Exercise aim: Lines below that include the word "defect" should each be copied.

----- Stored data -----

Computed values

Compound & Space group & Case & Functional & Remark & Result & measured \\
\hline
In3Al4P2As5 & Cm & neutral Al vacancy (site 1 of 4), 42 atoms per supercell, pure elements as reference & LDA & doubtful: it includes the strain energy of another functional's geometry & defect formation enthalpy ΔH_f 4.42 eV & - \\
Sc2BiO & P4/nmm & neutral Sc vacancy (10-fold site), 32 atoms per supercell, pure elements as reference & GGA-PBEsol & - & defect formation enthalpy ΔH_f 1.39 eV & - \\
ScAgF4 & P2_1/c & - & HISS & - & theoretical minimum direct band gap 5.285 eV & - \\
HfCoGe2 & P4/nmm & (100) surface, 11.3 Å thick & r²SCAN & - & nearest-neighbor distance averaged over all atoms 2.475 Å; height difference between the highest and lowest nuclei in the film 9.948 Å; shortest interatomic distance 2.239 Å & - \\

-----

Answer space:
In3Al4P2As5 & Cm & neutral Al vacancy (site 1 of 4), 42 atoms per supercell, pure elements as reference & LDA & doubtful: it includes the strain energy of another functional's geometry & defect formation enthalpy ΔH_f 4.42 eV & - \\
Sc2BiO & P4/nmm & neutral Sc vacancy (10-fold site), 32 atoms per supercell, pure elements as reference & GGA-PBEsol & - & defect formation enthalpy ΔH_f 1.39 eV & - \\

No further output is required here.